Generally, employees who have at least two years’ continuous service are able to bring claims for unfair dismissal. An employer can defend an unfair dismissal by showing a fair reason for dismissal, such as misconduct or poor performance, and that the employer acted reasonably in treating the reason as sufficient justification for dismissal.
In misconduct cases the dismissal will only be fair if the employer believed the employee to be guilty of the misconduct, had reasonable grounds for believing that the employee was guilty of the misconduct and carried out a reasonable investigation. The employer’s decision to dismiss must also fall in the reasonable band of responses open to an employer.
In performance cases the fairness of the dismissal will depend on whether the employee had an opportunity to improve their performance and was provided with corrective action.

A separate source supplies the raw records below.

Calculated properties

r2SCAN+rVV10 run on clean (110) face of AlAs, reaction Zn (adatom) + Al (top layer) → Zn (top layer) + Al (adatom) (an adatom's exchange into the top layer), in-plane supercell area 1.36 nm² (remark: not checked against measurements) finished: reaction energy = 0.87 eV, reaction energy (to the product, at the best site found) = 0.14 eV
HSE06 on r2SCAN geometries run on amorphous In-Zn oxide (In:Zn = 1:3), In atom (bonded to 5 O; 3.81 Å from the defect) at interstitial H (charge +1; as a hydroxyl; nearest metals Zn at 2.5 Å, In at 2.6 Å, Zn at 2.6 Å, Zn at 2.6 Å and Zn at 2.6 Å) (remark: such values missed their lab check, which had only other elements; a learned potential made the glass) finished: quadrupole coupling C_Q of ¹¹⁵In = 130 MHz
transition-state theory on r2SCAN+rVV10 run on clean W(110) surface, reaction MoCl5 → MoCl4* + Cl* at a full inhibitor layer of acetic acid (bound by AcOH → C2H3O2* + ½ H2; 7.4 per nm²), at a gas pressure of 10 Pa, in a 1.48 nm² simulation cell (remark: not checked against measurements; each molecule is taken to wait as the bound ion; from a constrained structure, not a true saddle; the adsorbed precursor is ionized, so this holds only at about one per cell; the inhibitors move aside, over an unknown barrier; with estimated vibrations) finished: log10 of the prefactor of the reaction from the adsorbed state in s⁻¹ (400 °C) = 11.4, log10 of the rate constant of the reaction from the adsorbed state in s⁻¹ (400 °C) = -17.4
r²SCAN run on HfZrO4 (HZO) [Pc], H_i-C_O complex, polar orthorhombic phase, Hf and Zr in alternate (001) planes, charge +1, at a 3-fold site of O, C1 symmetry, atom: the defect's H, with 1 C and 1 Hf as neighbours (remark: the structure may be metastable in r2SCAN) finished: bond angle C-H-Hf = 143 degrees
rev-vdW-DF2 run on Ni2Si (dinickel silicide) [Pnma], (011) slab, outer planes as cut: Ni2/Ni2/Ni2/Si2 at depths of 0.0/0.3/1.2/1.4 Å, axes: 5.0 × 3.7 × 7.0 Å (remark: not checked against measurements) finished: surface energy (at mid-range chemical potentials) = 2.6 J/m2, surface energy (Si-poor limit) = 2.4 J/m2, surface energy (Si-rich limit) = 2.8 J/m2
PBE0-D3(BJ)//ωB97X-D3(BJ) run on the gas-phase dissociative ionization e⁻ + InCl3(py) → InCl2(py) + Cl⁺ + 2 e⁻, py: pyridine (remark: not checked against measurements) finished: thermochemical threshold energy at 0 K = 16.93 eV
r²SCAN run on amorphous gallium zinc oxide with an atomic Ga:Zn ratio of 5:1, O atom (bonded to 3 Ga; 2.83 Å from the defect) at an O vacancy (charge 0; the missing O was bonded to 3 Ga; nearest metals Ga at 1.6 Å, Ga at 1.6 Å, Ga at 2.3 Å, Ga at 3.3 Å and Ga at 3.7 Å) (remark: not checked against measurements; a learned potential made the glass; with the core hole its sign may differ) finished: initial-state O 1s binding-energy shift (relative to its element's mean in the defect-free film) = 0.73 eV, initial-state O 1s binding-energy shift (relative to the same atom without the defect) = 0.21 eV
scalar-relativistic ωB97M-V run on neutral Se atom interacting with a neutral Zr atom in vacuum, collision: head-on, energy: CM frame, electronic state: lowest found (remark: not checked against measurements) finished: distance of closest approach (at 1000 eV) = 0.623 Å, distance of closest approach (at 3000 eV) = 0.4445 Å
rev-vdW-DF2 run on reaction Ir(EtCp)(chd)* → Ir(cyclo[CH2CHCHCHCHCH])(EtCp)* + H* on Ir(111) precovered with 7.4 O per nm², 1.61 nm² cell, chd: 1,3-cyclohexadiene (remark: this method missed its lab check on clean surfaces' barriers; it binds differently on the clean surface) finished: energy of the transition state less that on the clean surface, both relative to the gas = 0.07 eV
r2SCAN+rVV10 run on SiO2 (amorphous, densified), reaction Si-O + H2O → Si-OH + H-O of one molecule with one Si-O bond, reactant state with the molecule at the site, one scissile bond of 1.65 Å picked for a low-energy TS, attacked Si centre bearing 4 O, departing O bearing 2 Si at 123° to the scissile bond (remark: the glass is a bond-switching model) finished: distance from the attacked Si to the leaving O = 1.73 Å, distance from the attacked Si to the molecule's O = 1.84 Å, distance from the molecule's O to the transferred H = 0.99 Å, distance from the leaving O to the transferred H = 2.23 Å
harmonic transition-state theory on r2SCAN+rVV10//rev-vdW-DF2 run on elementary step Mo(NH2)Br4* → Mo(HBr)(NH)Br3* on β-Mo2N(001) with Mo/N termination (remark: the same calculation in rev-vdW-DF2 missed its lab check on barriers; may include the slab's own magnetism) finished: log10 of the forward rate constant in s⁻¹ (200 °C) = -6.6, log10 of the forward rate constant in s⁻¹ (300 °C) = -3.1, log10 of the forward rate constant in s⁻¹ (400 °C) = -0.6
PBEsol run on rocksalt Ga0.75Sc0.25N with O on 12.5% of the anion sites and compensating vacancies on 4.17% of the cation sites, fully relaxed, single Ga34Sc12N42O6 SQS (remark: the same calculation in HSE06 missed its lab check) finished: computed band gap (counting any defect levels) = 1.6 eV
TASK run on Li2 Pd1 [P6/mmm] (remark: not checked against measurements; the lattice has imaginary phonons at 295 K in one or more functionals) finished: Fermi surface area summed over both spins = 23.7 Å⁻², mean Fermi velocity = 10.7 ×10⁵ m/s, density of states at the Fermi level = 0.200 states/(eV atom)
harmonic transition-state theory on optB88-vdW//rev-vdW-DF2 run on the reaction RhCl(CO)* → Rh(CO)* + Cl* on Al/Rh-terminated RhAl(110) (remark: the same calculation in rev-vdW-DF2 missed its lab check on barriers) finished: log10 of the forward rate constant in s⁻¹ (200 °C) = 6.7, log10 of the forward rate constant in s⁻¹ (300 °C) = 7.8, log10 of the forward rate constant in s⁻¹ (400 °C) = 8.5, log10 of the backward rate constant in s⁻¹ (300 °C, per site at unit coverages) = 9.9
HISS run on V_O with added F near the a-HfO2/a-Al2O3 interface, 0.1 Å from interface 1 on the amorphous Al2O3 side (remark: one site in one model; shallow levels aren't counted) finished: stable charge across the gap of amorphous HfO2 = 1 e
HSE06 on r2SCAN+rVV10 geometries run on monoclinic (P21/c) ZrO2 with Y on 6.25% of the cation sites and compensating vacancies on 1.56% of the O sites, clamped to the polar phase's (111) plane at +2% biaxial strain, in its own lowest orientation, one quasi-random Zr30Y2O63 cell (remark: not checked against measurements) finished: computed band gap (counting any defect levels) = 5.1 eV
transition-state theory on rev-vdW-DF2//r2SCAN+rVV10 run on amorphous HfO2 with 6.7 OH per nm², reaction O-H* + Hf(OtBu)4 → O-Hf(OtBu)3* + tBuOH (Hf(OtBu)4 = tetrakis(tert-butoxo)hafnium) at a full inhibitor layer of aniline (bound by aniline + OH* → C6H6N* + H2O; 4.2 per nm²), less one molecule per cell,, 1.19 nm² cell, gas at 10 Pa (remark: not checked against measurements; a surface atom is drawn up, over an unknown barrier; an unconfirmed saddle; one patch of a glass that a learned potential made; with estimated vibrations) finished: log10 of the reverse rate constant in s⁻¹ (250 °C) = 13.0, log10 of the reaction probability per collision (250 °C) = -16.3
ωB97M-V//ωB97X-D3(BJ) run on product complex of the gas-phase reaction Si(CH3)3(OCH3) + Si(OH)(OSiH3)3 → Si(CH3)3(OSi(OSiH3)3) + CH3OH, singlet; second reactant: a molecular model of a lone silanol; surface modeled: silica (remark: not checked against measurements) finished: enthalpy at 298 K relative to the separated reactants = -58.3 kJ/mol
PBE0-D3(BJ)//ωB97X-D3(BJ) run on gas-phase EI fragmentation (CF3)2C=CH2 + e⁻ → [F]⁺ + CF3C(CF2)CH2 + 2e⁻, parent molecule: hexafluoroisobutene finished: thermochemical threshold energy at 0 K = 22.05 eV
scalar-relativistic r2SCAN run on neutral Si atom interacting with a neutral Sn atom in vacuum, lowest electronic state located, positive if the negative end points away from Sn (remark: the basis may hold a barely bound electron too tightly) finished: dipole moment (0.45 Å apart) = 0.28 D
HSE06-D3(BJ)//r2SCAN+rVV10 run on GaF3(01-12) at its fivefold site, reaction Ga* + 3 F* + 3 HI(g) → Ga vacancy + GaI3(g) + 3 HF(g) at a top Ga atom (originally bonded to 5 F), 2.01 nm² cell (remark: r2SCAN+rVV10 missed its lab check on which materials etch) finished: overall reaction energy per atom removed = 2.18 eV
r2SCAN-D4//ωB97X-D3(BJ) run on gas-phase ion-pair formation e⁻ + CuCp(NCMe) → CuCp⁻ + MeCN⁺ + e⁻, NCMe: acetonitrile (remark: not checked against measurements; a structure keeps a stray imaginary mode) finished: thermochemical threshold energy at 0 K = 12.53 eV
r2SCAN on r2SCAN+rVV10 geometries run on a-Al2SiO5, one N2 molecule (remark: not checked against measurements; a learned potential made the glass; in some cells a lower path may be missing, or the top is approximate, as no saddle converged) finished: barrier to permeation (highest point of the easiest path through the glass, relative to the free gas, median over 5 cells) = 3.21 eV
BEEF-vdW on rev-vdW-DF2 geometries run on unmodified TiN (100) surface, ordered monolayer of the sulfonic acid C12H26O3S (R-SO3H → RSO3* + ½ H2, R = dodecyl) (remark: not checked against measurements; a small difference, which magnifies errors) finished: reaction energy per added molecule (on going from 3.20 to 3.74 per nm², negative if favourable) = 0.0 eV, reaction energy per added molecule (on going from 3.74 to 4.48 per nm², negative if favourable) = -4.1 eV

This would usually involve a series of warnings.
Whether the matter concerns misconduct or performance, the key thing is that the employee needs to know the case against them, be able to put their side of the case at a hearing and be given an opportunity to appeal the decision.
If an employee does not have two years’ continuous service some employers may choose not to follow all aspects of their disciplinary procedures. However, employers do need to be cautious as employees could try and bring other claims such as for discrimination, which have no length of service requirement.
The Acas code
Employers need to be aware of the Acas Code of Practice on Disciplinary and Grievance Procedures (Code). A failure to follow the Code does not make an organisation liable to proceedings. However, employment tribunals must take the Code into account when considering whether an employer has acted reasonably or not. If an employee wins an unfair dismissal claim tribunals are also able to adjust awards up or down by 25 percent for unreasonable failure to comply with any part of the Code by the employer or the employee.

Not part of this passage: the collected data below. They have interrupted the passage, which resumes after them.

DFT results

At the MACE-MPA-0 (machine-learned potential) level, InAsP2Se6 [P2_1, No. 4] (remark: doubtful: it relaxed to a cell whose proportions differ from the given one's by over 8%) shows a Voigt–Reuss–Hill shear modulus of 3.74 GPa, an E_Hill of 9.56 GPa, a highest Γ-point phonon frequency of the simulation cell of 455.6 cm-1, a Poisson's ratio (Voigt–Reuss–Hill average) of 0.277, an isotropic aggregate V_P of 1.742 km/s and an isotropic aggregate V_S of 0.967 km/s.
At the EAM (force field) level, CoPd3PtNi4 [Fmm2] shows a Voigt–Reuss–Hill shear modulus of 53.88 GPa, an E_Hill of 146.9 GPa, a highest Γ-point phonon frequency of the simulation cell of 239.9 cm-1, an enthalpy of mixing ΔH_mix from the I4/mmm end members CoPt4Ni4 and CoPd4Ni4 of 15.70 meV/atom, a Poisson's ratio (Voigt–Reuss–Hill average) of 0.364 and an isotropic aggregate V_P of 4.629 km/s.
At the PET-OMAD-S (machine-learned potential) level, Cu4Ge2SeSTe4 [Cm, No. 8] shows a Voigt–Reuss–Hill shear modulus of 20.22 GPa, an E_Hill of 54.53 GPa, a highest Γ-point phonon frequency of the simulation cell of 293.3 cm-1, an enthalpy of mixing ΔH_mix from the Imm2 end members Cu2GeSeTe2 and Cu2GeSTe2 of 0.666 meV/atom, a Poisson's ratio (Voigt–Reuss–Hill average) of 0.348 and an isotropic aggregate V_P of 3.840 km/s.
According to MEAM (force field), Fe5Mn2Ni5 [C2/m, No. 12] has a Voigt–Reuss–Hill shear modulus of 61.53 GPa, an E_Hill of 164.4 GPa, a highest Γ-point phonon frequency of the simulation cell of 263.8 cm-1, a Poisson's ratio (Voigt–Reuss–Hill average) of 0.336, an isotropic aggregate V_P of 5.547 km/s and an isotropic aggregate V_S of 2.755 km/s.
At the GGA-PBEsol level, YRhCd4 [F-43m] shows a Voigt–Reuss–Hill shear modulus of 47.39 GPa, an E_Hill of 122.4 GPa, a C11 of 160.1 GPa, a C12 of 66.41 GPa, a C44 of 47.77 GPa and a highest Γ-point phonon frequency of the simulation cell of 270.8 cm-1.
According to MACE-MPA-0 (machine-learned potential), FeAg6Cu2 [Fmmm, No. 69] has a Voigt–Reuss–Hill shear modulus of 32.11 GPa, an E_Hill of 86.60 GPa, a highest Γ-point phonon frequency of the simulation cell of 187.9 cm-1, a Poisson's ratio (Voigt–Reuss–Hill average) of 0.349, an isotropic aggregate V_P of 3.818 km/s and an isotropic aggregate V_S of 1.840 km/s.
At the MACE-MPA-0+D3(BJ) (machine-learned potential) level, Ag2Se3STa2O14 [Pm] shows a Voigt–Reuss–Hill shear modulus of 28.89 GPa, an E_Hill of 68.21 GPa, a highest Γ-point phonon frequency of the simulation cell of 906.1 cm-1, an enthalpy of mixing ΔH_mix from the Cmcm end members AgSe2TaO7 and AgS2TaO7 of 1.008 meV/atom and a Poisson's ratio (Voigt–Reuss–Hill average) of 0.180.
According to DFT-LDA, Sb2SSe2 [R-3m, No. 166] has a Voigt–Reuss–Hill shear modulus of 29.53 GPa, an E_Hill of 73.55 GPa, a C11 of 106.3 GPa, a C12 of 28.95 GPa, a C13 of 31.00 GPa and a C33 of 56.68 GPa.
At the PET-OMat-S+D3(BJ) (machine-learned potential) level, ScSbSe2S [Pm, No. 6] shows a Voigt–Reuss–Hill shear modulus of 17.98 GPa, an E_Hill of 46.22 GPa, a highest Γ-point phonon frequency of the simulation cell of 287.4 cm-1, an enthalpy of mixing ΔH_mix from the P21/m end members ScSbSe3 and ScSbS3 of 5.834 meV/atom and a Poisson's ratio (Voigt–Reuss–Hill average) of 0.285.
According to EAM (force field), Ni6Cu7Al [Amm2, No. 38] has a Voigt–Reuss–Hill shear modulus of 44.86 GPa, an E_Hill of 117.8 GPa and a Poisson's ratio (Voigt–Reuss–Hill average) of 0.312.
At the PET-OMat-S (machine-learned potential) level, SnPb5SeS5 [Pm, No. 6] shows a Voigt–Reuss–Hill shear modulus of 19.81 GPa, an E_Hill of 51.04 GPa, a highest Γ-point phonon frequency of the simulation cell of 220.5 cm-1, a Poisson's ratio (Voigt–Reuss–Hill average) of 0.288, an isotropic aggregate V_P of 3.074 km/s and an isotropic aggregate V_S of 1.676 km/s.
According to MACE-MPA-0 (machine-learned potential), AgMnBr3 [C2/m, No. 12] has a Voigt–Reuss–Hill shear modulus of 5.81 GPa, an E_Hill of 15.16 GPa, a Poisson's ratio (Voigt–Reuss–Hill average) of 0.305, an isotropic aggregate V_P of 2.143 km/s, an isotropic aggregate V_S of 1.134 km/s and a Debye temperature from elastic constants of 122.0 K.
At the PET-MAD-S 1.6 (machine-learned potential) level, Sc5RuAu4 [P4/mmm, No. 123] shows a Voigt–Reuss–Hill shear modulus of 47.28 GPa, an E_Hill of 123.9 GPa, a C11 of 170.8 GPa, a C12 of 72.05 GPa, a C13 of 85.54 GPa and a C33 of 152.6 GPa.
At the PET-MAD-S 1.6+D3(BJ) (machine-learned potential) level, H3SeBr [R3m, No. 160] (remark: doubtful: it relaxed to a cell whose proportions differ from the given one's by over 8%) shows a Voigt–Reuss–Hill shear modulus of 6.22 GPa, an E_Hill of 16.31 GPa, a C11 of 31.64 GPa, a C12 of 15.53 GPa, a C13 of 11.90 GPa and a C33 of 11.78 GPa.
According to PET-OMAD-S (machine-learned potential), TaNb5W [Cm, No. 8] has a Voigt–Reuss–Hill shear modulus of 31.54 GPa, an E_Hill of 88.98 GPa, a highest Γ-point phonon frequency of the simulation cell of 209.8 cm-1, an enthalpy of mixing ΔH_mix from the C2/m end members Ta6W and Nb6W of 4.019 meV/atom, a Poisson's ratio (Voigt–Reuss–Hill average) of 0.411 and an isotropic aggregate V_P of 4.274 km/s.
According to PET-OMat-S (machine-learned potential), AgZn4 [Immm, No. 71] has a Voigt–Reuss–Hill shear modulus of 18.78 GPa, an E_Hill of 51.88 GPa, a Poisson's ratio (Voigt–Reuss–Hill average) of 0.381, an isotropic aggregate V_P of 3.528 km/s, an isotropic aggregate V_S of 1.545 km/s and a Debye temperature from elastic constants of 207.9 K.
At the PET-OMat-S (machine-learned potential) level, Cd4ZnSe5 [R3m, No. 160] shows a Voigt–Reuss–Hill shear modulus of 16.80 GPa, an E_Hill of 44.88 GPa, a C11 of 70.52 GPa, a C12 of 33.21 GPa, a C13 of 30.27 GPa and a C33 of 81.50 GPa.
At the MACE-MPA-0 (machine-learned potential) level, Ti3Ni3GeSi2 [P-62m, No. 189] shows a Voigt–Reuss–Hill shear modulus of 71.46 GPa, an E_Hill of 184.9 GPa, a C11 of 216.7 GPa, a C12 of 87.52 GPa, a C13 of 131.7 GPa and a C33 of 218.3 GPa.
According to PET-OMAD-S (machine-learned potential), WMoPt4 [P4/mmm, No. 123] has a Voigt–Reuss–Hill shear modulus of 108.4 GPa, an E_Hill of 286.9 GPa, a C11 of 442.7 GPa, a C12 of 149.1 GPa, a C13 of 212.9 GPa and a C33 of 406.6 GPa.
According to PET-MAD-S 1.6 (machine-learned potential), Ca3Ag6SnSi5 [Fmm2] has a Voigt–Reuss–Hill shear modulus of 34.56 GPa, an E_Hill of 89.82 GPa, a highest Γ-point phonon frequency of the simulation cell of 440.3 cm-1, an enthalpy of mixing ΔH_mix from the I4/mmm end members CaAg2Si2 and CaAg2Sn2 of 14.99 meV/atom, a Poisson's ratio (Voigt–Reuss–Hill average) of 0.299 and an isotropic aggregate V_P of 4.604 km/s.
At the SevenNet-0 (machine-learned potential) level, Sr5CaSn10 [Amm2, No. 38] shows a Voigt–Reuss–Hill shear modulus of 7.52 GPa, an E_Hill of 20.71 GPa, a highest Γ-point phonon frequency of the simulation cell of 130.4 cm-1, an enthalpy of mixing ΔH_mix from the Cmcm end members Sr3Sn5 and Ca3Sn5 of 2.101 meV/atom, a Poisson's ratio (Voigt–Reuss–Hill average) of 0.377 and an isotropic aggregate V_P of 2.637 km/s.
According to MACE-MPA-0 (machine-learned potential), ZrNi2Sn [P6_3/mmc, No. 194] has a Voigt–Reuss–Hill shear modulus of 77.06 GPa, an E_Hill of 199.5 GPa, a C11 of 278.2 GPa, a C12 of 135.6 GPa, a C13 of 87.77 GPa and a C33 of 281.7 GPa.
According to PET-OMat-S (machine-learned potential), Sc4Ni4Ga3Si [P2/m] has a Voigt–Reuss–Hill shear modulus of 64.05 GPa, an E_Hill of 161.4 GPa, a highest Γ-point phonon frequency of the simulation cell of 359.3 cm-1, an enthalpy of mixing ΔH_mix from the Imma end members ScNiGa and ScNiSi of 0.961 meV/atom, a Poisson's ratio (Voigt–Reuss–Hill average) of 0.260 and an isotropic aggregate V_P of 5.748 km/s.
At the PET-OMat-S (machine-learned potential) level, Cd3HgSe2S2 [Amm2, No. 38] shows a Voigt–Reuss–Hill shear modulus of 15.90 GPa, an E_Hill of 42.92 GPa, a highest Γ-point phonon frequency of the simulation cell of 249.3 cm-1, an enthalpy of mixing ΔH_mix from the Amm2 end members Cd3HgS4 and Cd3HgSe4 of 5.393 meV/atom, a Poisson's ratio (Voigt–Reuss–Hill average) of 0.350 and an isotropic aggregate V_P of 3.507 km/s.
At the PET-MAD-S 1.6 (machine-learned potential) level, TiRu3P2 [Pmc2_1, No. 26] shows a Voigt–Reuss–Hill shear modulus of 72.07 GPa, an E_Hill of 193.6 GPa, a Poisson's ratio (Voigt–Reuss–Hill average) of 0.343, an isotropic aggregate V_P of 5.931 km/s, an isotropic aggregate V_S of 2.901 km/s and a Debye temperature from elastic constants of 408.9 K.
At the PET-OMat-S (machine-learned potential) level, Sc8Ag4LiMg2Cu [Imm2, No. 44] shows a Voigt–Reuss–Hill shear modulus of 24.95 GPa, an E_Hill of 66.19 GPa, a highest Γ-point phonon frequency of the simulation cell of 343.9 cm-1, an enthalpy of mixing ΔH_mix from the Amm2 end members Sc4Ag2MgCu and Sc4Ag2LiMg of 1.402 meV/atom, a Poisson's ratio (Voigt–Reuss–Hill average) of 0.326 and an isotropic aggregate V_P of 4.588 km/s.
According to MACE-MPA-0 (machine-learned potential), LaY3Bi2AsTe [C2/m, No. 12] has a Voigt–Reuss–Hill shear modulus of 33.05 GPa, an E_Hill of 82.84 GPa, a highest Γ-point phonon frequency of the simulation cell of 173.8 cm-1, an enthalpy of mixing ΔH_mix from the P2/m end members La4Bi2AsTe and Y4Bi2AsTe of 22.50 meV/atom, a Poisson's ratio (Voigt–Reuss–Hill average) of 0.253 and an isotropic aggregate V_P of 3.789 km/s.
At the rev-vdW-DF2 level, CdPbS2 [C2/m, No. 12] shows a Voigt–Reuss–Hill shear modulus of 27.35 GPa, an E_Hill of 71.22 GPa, a Poisson's ratio (Voigt–Reuss–Hill average) of 0.302, an isotropic aggregate V_P of 3.816 km/s, an isotropic aggregate V_S of 2.032 km/s and a Debye temperature from elastic constants of 234.2 K.
According to PET-OMat-S (machine-learned potential), Ti3V2N4 [C2/m, No. 12] has a Voigt–Reuss–Hill shear modulus of 122.3 GPa, an E_Hill of 308.4 GPa, a Poisson's ratio (Voigt–Reuss–Hill average) of 0.261, an isotropic aggregate V_P of 8.330 km/s, an isotropic aggregate V_S of 4.741 km/s and a Debye temperature from elastic constants of 722.9 K.
At the SevenNet-0 (machine-learned potential) level, Fe3Al2Ge [P6_3/mmc, No. 194] shows a Voigt–Reuss–Hill shear modulus of 55.47 GPa, an E_Hill of 150.5 GPa, a C11 of 259.8 GPa, a C12 of 155.9 GPa, a C13 of 114.3 GPa and a C33 of 288.9 GPa.
At the PET-OMAD-S (machine-learned potential) level, NbRhPtPd [I-4m2] shows a Voigt–Reuss–Hill shear modulus of 105.7 GPa, an E_Hill of 276.6 GPa, a C11 of 328.4 GPa, a C12 of 192.5 GPa, a C13 of 192.3 GPa and a C33 of 362.9 GPa.
According to PET-OMat-S+D3(BJ) (machine-learned potential), BiSbSe2Te [R3m] has a Voigt–Reuss–Hill shear modulus of 17.83 GPa, an E_Hill of 45.33 GPa, a C11 of 65.98 GPa, a C12 of 20.95 GPa, a C13 of 23.84 GPa and a C33 of 37.74 GPa.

The non-statutory Acas guide does not have to be taken into account by employment tribunals, but the guide provides helpful tips on how to handle disciplinary issues.

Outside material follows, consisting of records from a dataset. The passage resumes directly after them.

First-principles data

| Crystal | Symmetry | Case | Functional | Result | expt. |
|---|---|---|---|---|---|
| FeCr₂S₄ | I4₁/amd, no. 141 | - | rev-vdW-DF2 | density of states within about 0.4 eV of the Fermi level 0.517 states/eV per atom; spin polarisation near the Fermi level 75.33 %; largest spin moment on one atom 2.771 μB | FeCr2S4 (Fd-3m): ordered moment 4.2 μB (powder, for Fe, neutron diffraction) |
| Mg₂ZnO₃ | P-3m1, no. 164 | (10-10) surface plane, t_film = 10.4 Å | TPSS | ionization potential 3.87 eV | - |
| Al3NP2 | P3m1 | (11-20) surface, 3.6 Å film | DFT-PBEsol | mean distance to the nearest neighbour 2.071 Å; distance between the film's outermost nuclei 2.592 Å; shortest distance between two atoms 1.804 Å | - |
| baddeleyite TiO₂ | - | (001) surface plane, t_film = 7.4 Å | DFT-PBEsol | surface energy 0.88 J/m2 | TiO2 (rutile, P42/mnm): mean surface energy 2.2 J/m² (anhydrous surface) |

Sometimes it may be appropriate to resolve matters informally.
If, for example, an employee has been late for work, having an informal chat with the employee could be all that is required. Should the employee fail to rectify their conduct, then of course it would be open for the employer to invoke the formal process. The discussion ought to be confidential and a record made.
If invoking formal procedures is necessary, once the allegations have been outlined to the employee, the employer will need to investigate matters. Acas has published a guide on conducting workplace investigations.
A person would normally be appointed to investigate the allegations.
The level of investigation will depend on the circumstances of the case. Even when an employee makes an admission there should be some further investigation, which could, for example, reveal mitigating circumstances.
Where there is a serious misconduct allegation it may be appropriate to suspend the employee pending investigations. It is important to check whether the employment contract allows for suspension and the perimeters. Usually suspension would be on full pay, and the employer should stress that it is a neutral act and in no way an indication of guilt.
Should there be case to answer, the employer will need to write to the employee explaining the outcome of the investigation and inviting the employee to a disciplinary hearing. The employer will need to set out the possible consequences if the allegations are proven.
The employer must also provide the employee with all evidence that the employer shall be relying upon and the names of any witnesses who will be attending.
Where possible, the person chairing the disciplinary hearing should not have been the person who was investigating the allegation.
Workers have the right to be accompanied to a disciplinary hearing by a trade union representative or a fellow worker.
After the disciplinary hearing, the employee must be informed of the employer’s decision and their right of appeal. This must be done without reasonable delay.
Any appeal should be dealt with impartially and wherever possible by someone not previously involved in the case. The person hearing the appeal should also, ideally, be more senior than the person chairing the disciplinary hearing.
This guide is intended for guidance only and should not be relied upon for specific advice.